What I want to know is if those drivers could somehow be repackaged/engineered and made to help run the hardware of all Macs (ie. the sound on my iMac G5)... Like how there are proprietary Nvidea drivers - could this mean we could have proprietary Apple drivers and I could finally get my Apple system running properly??!?
Torrance
April 5th, 2006, 05:22 PM
http://www.apple.com/macosx/bootcamp
!nkubus
April 5th, 2006, 05:42 PM
Actually later today they added Native Bios support to boot windows
http://osnews.com/comment.php?news_id=14247
so it's even better Mactel will support Ubuntu also :D well Linux and BSD
jdp
April 6th, 2006, 09:08 AM
Sorry, but no way and no how. ;) The drivers are only for the hardware in x86 Macs to use in WinXP. There won't be a single driver in there that has PPC code. At all. XP doesn't have the Rosetta software, as that is a part of OS X. Thus, when you boot XP on a Mac all you get is another x86 box with an Apple logo on it.

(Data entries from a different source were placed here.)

According to ML-r2SCAN+rVV10, C2/c PrNbO4(010) on Cmcm ZrSi2(010) (remark: this method failed a lab check) has a work of separation of 1.98 J/m².
At the ML-r2SCAN+rVV10 level, Mg2Sn(111) with a BaSrTi2O6(110) [perovskite (100)] overlayer (remark: this method failed a lab check) shows a work of separation of 1.39 J/m².
According to ML-r2SCAN+rVV10, tetragonal GeO2(101) with a hexagonal BN(0001) overlayer, fit 2 (remark: this method failed a lab check) has a work of separation of 0.36 J/m².
According to ML-r2SCAN+rVV10, Ba2HfS4(110) with a LaNi2(110) overlayer (remark: this method failed a lab check) has a work of separation of 1.58 J/m².
At the ML-r2SCAN+rVV10 level, Fd-3m Si(100) on Fd-3m Si(110), fit 2 (remark: this method failed a lab check) shows a work of separation of 2.72 J/m².
At the ML-r2SCAN+rVV10 level, CuSbS2(001) with a ZnSiAs2(110) overlayer (remark: this method failed a lab check) shows a work of separation of 0.63 J/m².
At the ML-r2SCAN+rVV10 level, SrZnO2(001) with an As(0001) overlayer (remark: this method failed a lab check) shows a work of separation of 0.56 J/m².
At the ML-r2SCAN+rVV10 level, AlInP2(112) [zincblende (110)] with a RbNdS2(10-14) overlayer (remark: this method failed a lab check) shows a work of separation of 0.63 J/m².
According to ML-r2SCAN+rVV10, Gd2Sn2O7(110) with a ScAlN2(110) [wurtzite (10-10)] overlayer (remark: this method failed a lab check) has a work of separation of 1.85 J/m².
At the ML-r2SCAN+rVV10 level, CaO(100) with an Ag3Sn(100) overlayer (remark: this method failed a lab check) shows a work of separation of 0.66 J/m².
At the ML-r2SCAN+rVV10 level, P42/mnm SnO2(110) on P4/mbm Hf3Si2(100) (remark: this method failed a lab check) shows a work of separation of 3.83 J/m².
According to ML-r2SCAN+rVV10, SnS(100) with a Ta2C(10-10) overlayer (remark: this method failed a lab check) has a work of separation of 2.86 J/m².
At the ML-r2SCAN+rVV10 level, SnS(100) with a TaIr3(111) overlayer (remark: this method failed a lab check) shows a work of separation of 1.75 J/m².
According to ML-r2SCAN+rVV10, Zn2SnO4(010) [spinel (110)] with a Ho(10-10) overlayer (remark: this method failed a lab check) has a work of separation of 5.31 J/m².
According to ML-r2SCAN+rVV10, ZnGeP2(100) with a bcc W(110) overlayer (remark: this method failed a lab check) has a work of separation of 3.09 J/m².
At the ML-r2SCAN+rVV10 level, P42/mnm CoF2(100) on F-43m BAs(110) (remark: this method failed a lab check) shows a work of separation of 1.40 J/m².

It bears almost no (hardware) resembalence to anything PPC. Boot Camp won't do anything to help run XP on a PPC machine either. It's 100% x86 Macs and it seems to add a basic BIOS layer to the EFI of the new Intel based macs. There have been reports of someone booting a Fedora Core 5 CD on one, so I'm sure Ubuntu isn't far behind. Somebody just has to try an x86 Ubuntu CD with Boot Camp on an Intel based Mac.
ssam
April 6th, 2006, 05:06 PM
http://perkypants.org/blog/2006/04/06/ubuntu-boot-camp/
ubuntu dapper x86 will work intel macs. i dont think it will need boot camp as linux can boot from efi with elilo
AlphaMack
April 6th, 2006, 06:39 PM
Okay, here's the next question. If Ubuntu x86 dual boots on those puppies, how will wireless networking work? If ndiswrapper can be used, which driver would be appropriate for the Airport Extreme? Excuse my ignorance if this question has already been answered somewhere deep in these forums.
jdp
April 6th, 2006, 07:10 PM
I guess people just aren't realizing that the Intel Macs are totally different computers than the PPC machines. They are still Macs because Apple made them with the same cases and they run Mac OS. Other than that they have almost no similarity to the PPCs in terms of hardware. The intel Macs use an Intel chipset that includes almost everything, from video and audio to wired and wireless networking. So, any Intel mac has a fairly regular Intel networking chip, not the Broadcom chip used in PPC Macs with Airport Extreme. ;)
Really, the Intel macs just are not the same thing with an Intel CPU. Everything is new.